Snapper with Zucchini and Toasty Garlic Mojo

Posted by whatsonmyplate on February 2, 2008

Snapper with Zucchini and Toasty Garlic Mojo

And the Rick Bayless fascination continues…

Now I’m not an expert on Mexican food at all but I’ve never seen a dish like this on the menu at any Mexican restaurant I’ve ever been … but I’ll take Rick’s word for it as an authentic dish.

The main reason that this dish caught my eye were the words “Toasty Garlic Mojo”. Doesn’t that just sound delicious?
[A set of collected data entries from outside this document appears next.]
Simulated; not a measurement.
{"formula": "Ba2ScPd3Sb4", "space_group": "P-4m2", "property": "plasma frequency and Fermi velocity", "method": {"name": "r²SCAN+rVV10", "program": "The DFT code and BoltzTraP2 26.3.1", "known_error": "In our tests on 28 metals, its plasma frequencies missed the measured ones by 13% in the median and were mostly too high, most of all in the magnets Fe and FeSn, at 1.7 and 2.6 times the measured."}, "notes": ["BoltzTraP2 interpolated the bands from 3570 irreducible k-points. The sums over the Fermi surface are at 300 K, without spin–orbit coupling. The plasma frequency is Drude's, unscreened. All electrons are taken to have one mean free path λ, which isn't calculated. Correlations that make electrons heavier are left out."], "values": {"plasma_frequency_eV": 2.71, "rms_fermi_velocity_1e5_m_per_s": 4.62, "resistivity_times_mean_free_path_1e-16_ohm_m2": 38.5, "lowest_plasma_frequency_eV": 1.24, "highest_plasma_frequency_eV": 3.2, "resistivity_times_mean_free_path_along_best_axis_1e-16_ohm_m2": 29.1, "resistivity_times_mean_free_path_along_worst_axis_1e-16_ohm_m2": 107}, "structure": {"cell": {"a": 4.709, "c": 11.412}, "sites": [["Ba", "2g", 0, 0.5, 0.2597], ["Sc", "1a", 0, 0, 0], ["Pd", "1b", 0.5, 0.5, 0], ["Pd", "2g", 0, 0.5, 0.6172], ["Sb", "1c", 0.5, 0.5, 0.5], ["Sb", "1d", 0, 0, 0.5], ["Sb", "2g", 0, 0.5, 0.8604]], "relaxed_in": "r²SCAN+rVV10", "starting_structure": "a calculated one from the Alexandria database"}, "ground_state": {"method": "r²SCAN+rVV10", "program": "dft", "energy_above_hull_meV_per_atom": 55, "magnetic_order": "none"}, "notes_on_the_results": {"notes": ["The plasma frequency is 3.20 eV in the ab plane and 1.24 along c, with a root mean square of 2.71. On their own k-mesh, these sums have 0.33 states per eV and atom at the Fermi level.", "The resistivity times λ is 29.1 × 10⁻¹⁶ Ω m² in the ab plane and 107 along c, with a harmonic mean of 38.5."]}, "run_times": {"this_property": ["r²SCAN+rVV10 single point with band energies, 13 runs (10 atoms, 196 k-points): from 12 s (bands at 40 k-points) to 78 s (bands at 1,190 k-points) on 16 vCPUs, summing to 9.1 min.", "BoltzTraP2, band interpolation and Boltzmann transport, 5 runs (10 atoms, 5 bands): from 4 s (40 irreducible k-points) to 22 s (1,350 irreducible k-points) on 4 vCPUs (AMD EPYC), summing to 49 s.", "BoltzTraP2, band interpolation and Boltzmann transport (10 atoms, 5 bands, 3,570 irreducible k-points): 61 s on 32 vCPUs (Intel Xeon).", "Together these used 3.0 vCPU-hours."]}}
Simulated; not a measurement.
{"formula": "WMo3Se8", "space_group": "P-6m2", "property": "band gap", "method": {"name": "HSE06, without phonons or spin–orbit coupling, but for the values that name the coupling", "program": "dft", "known_error": "In our tests on 150 semiconductors to which it gave 1 to 4 eV, HSE06 missed the measured gap by 0.3 eV on average, and was up to about 1 eV too narrow in ionic ones."}, "notes": ["HSE06's band edges were sought on its k-mesh, at points where the ground state's bands lie at or near their edges, and where its own levels pointed to a narrower gap. So a place that symmetry doesn't fix is usually taken from those bands, and is only rough.", "The change that spin–orbit coupling makes to the gap is from HSE06 made self-consistent with it.", "In our tests on 16 gaps under 4 eV, HSE06 with the coupling was 0.2 eV narrower than measured on average, and it can be 1 eV narrower in an ionic crystal.", "Coordinates of k are in the reciprocal axes of the conventional cell."], "structure": {"cell": {"a": 3.304, "c": 26.212}, "sites": [["W", "1a", 0, 0, 0], ["Mo", "1b", 0, 0, 0.5], ["Mo", "2h", "1/3", "2/3", 0.2502], ["Se", "2g", 0, 0, 0.187], ["Se", "2g", 0, 0, 0.3135], ["Se", "2h", "1/3", "2/3", 0.0635], ["Se", "2h", "1/3", "2/3", 0.4368]], "relaxed_in": "r²SCAN+rVV10", "starting_structure": "a calculated one from the Alexandria database"}, "values": {"band_gap_eV": 1.38, "gap_type": "indirect", "valence_top_at": "Γ", "conduction_bottom_at": "near k = (0.18, 0.18, 0)", "least_direct_gap_eV": 1.69, "least_direct_gap_at": "K", "band_gap_with_spin_orbit_eV": 1.27, "least_direct_gap_with_spin_orbit_eV": 1.37}, "ground_state": {"method": "r²SCAN+rVV10", "program": "dft", "energy_above_hull_meV_per_atom": 0, "band_gap_eV": 0.98, "band_gap_with_spin_orbit_eV": 0.94, "magnetic_order": "none"}, "notes_on_the_results": {"notes": ["The remaining notes are on the crystal's structure and ground state.", "The crystal's relaxation began in space group P3m1 with 12 atoms in the primitive cell, and ended within 0.03 Å of the higher symmetry of space group P-6m2."]}, "run_times": {"this_property": ["HSE06 single point with band energies, 2 runs (12 atoms): 18 s (25 k-points, bands at 2 k-points) and 46 s (64 k-points, bands at 4 k-points) on 16 vCPUs (AMD EPYC).", "HSE06 single point (12 atoms, 64 k-points): 30 s on 16 vCPUs (AMD EPYC).", "HSE06+SOC single point with band energies (12 atoms, 25 k-points, bands at 2 k-points): 2.1 min on 32 vCPUs (AMD EPYC).", "Together these used 91 vCPU-minutes."]}}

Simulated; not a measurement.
{"formula": "Tl2NpPu2S6", "space_group": "C2/m", "property": "band gap", "method": {"name": "HSE06, without phonons or spin–orbit coupling", "program": "dft", "known_error": "We have no test on such magnets, and in our tests on four magnetic dioxides of actinides HSE06 missed the measured gap by 0.3 eV on average."}, "notes": ["The least direct gap is taken within one spin.", "Spin–orbit coupling, which is left out, may narrow this gap.", "In our tests on 202 insulators with thallium, it took 0.15 eV off the gap in the median, and up to 1.0.", "HSE06 with spin–orbit coupling isn't set up here for magnets.", "Coordinates of k are in the reciprocal axes of the conventional cell.", "The remaining notes are on the crystal's structure and ground state.", "A partly filled 5f shell has several states in r²SCAN, and a calculation can end in one that is up to 0.1 eV per atom above the lowest, with another gap and another ranking of the magnetic orders.", "The ground state's moments on neptunium and plutonium are the spins alone, without the orbital moments that spin–orbit coupling brings. The real moments on neptunium and plutonium, and their order, may be quite different, or they may vanish.", "r²SCAN puts the filled 5f levels of neptunium and plutonium too high and the empty ones too low, so the real gap may be much wider than r²SCAN's.", "r²SCAN+rVV10 can choose the wrong magnetic order, or give one to a crystal that really has none."], "caution": "The crystal's structure or ground state is in some doubt; see the notes after the results.", "values": {"band_gap_eV": 1.8, "gap_type": "indirect", "valence_top_at": "zone-boundary point k = (0.5, 0.5, 0)", "conduction_bottom_at": "zone-boundary point k = (0, 1, 0.5)", "least_direct_gap_eV": 1.85, "least_direct_gap_at": "zone-boundary point k = (0, 1, 0.5)", "band_gap_with_spin_orbit_eV": null}, "structure": {"cell": {"a": 7.09, "b": 12.168, "c": 7.722, "beta": 108.01}, "sites": [["Tl", "4g", 0, 0.1691, 0], ["Np", "2c", 0, 0, 0.5], ["Pu", "4h", 0, 0.3338, 0.5], ["S", "4i", 0.255, 0, 0.3022], ["S", "8j", 0.2284, 0.1638, 0.6967]], "relaxed_in": "r²SCAN+rVV10", "starting_structure": "a calculated one from the Alexandria database"}, "ground_state": {"method": "r²SCAN+rVV10", "program": "dft", "energy_above_hull_meV_per_atom": 46, "band_gap_eV": 0.58, "magnetic_order": "ferromagnetic", "kind_of_order_is_decided_in_this_method": false}, "notes_on_the_results": {"notes": ["Both edges belong to the majority spin.", "The remaining notes are on the crystal's structure and ground state.", "The magnetic order is undecided, since the states that were compared may fill their orbitals differently."]}, "run_times": {"this_property": ["HSE06 single point with band energies, 2 runs (11 atoms, 3×3×3 k-mesh, bands at 11 k-points, spin-polarised): 7.2 to 12 min each on 16 vCPUs (Intel Xeon).", "PBEsol+U single point, 2 runs (11 atoms, 8 k-points, spin-polarised): 13 to 37 s each on 4 vCPUs (Intel Xeon).", "PBEsol+U search for the lowest filling of the orbitals (11 atoms, 8 k-points, spin-polarised, light settings): 93 s on 4 vCPUs (Intel Xeon).", "Together these used 5.2 vCPU-hours."]}}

And really, any recipe with the word “Toasty” in the name is good enough for me!

I made this with snapper and halved the recipe since I was cooking for two. It turned out OK but some of the flavours were off… I’m thinking because I halved it. My garlic mojo wasn’t garlicky enough for me… but I only used 4 cloves, I should have used more. In generally I found that I need more sauce. I think I cooked the zucchini with the sauce for too long because I wanted it to thicken up. The zucchini was fine but it sucked up too much of my sauce!

My last issue with this was the fish itself. Salt and pepper alone did not work for the fish. It could have used a touch more flavour. Next time I’d probably season the fish with salt, pepper, cumin and/or coriander for an extra kick.

Overall I didn’t fall in love with the recipe right away but I see the potential. Bayless recommends using chicken breast in place of the fish, substituting different vegetables for the zucchini (asparagus, artichokes, leeks, fiddleheads) or even adding some canned chopped chipotle peppers in with the zucchini.

Snapper with Zucchini and Toasty Garlic Mojo

1/3 cup olive oil
8 garlic cloves, peeled and halved
2/3 cup chicken broth
Salt
1/2 teaspoon black pepper
Four 4- to 5-ounce fish fillets (snapper, halibut, mahimahi, catfish, bass etc)
2 large zucchini, cut into 1/2-inch cubes
1/2 cup chopped cilantro
1 large lime, cut into wedges, for serving

Turn on the oven on its lowest setting. In a very large skillet, warm the olive oil over medium heat. Add the garlic and cook until soft, lightly browned and very aromatic, about 4 minutes. With a slotted spoon, scoop the garlic into a food processor or blender jar, leaving as much oil as possible in the skillet. Set the skillet aside.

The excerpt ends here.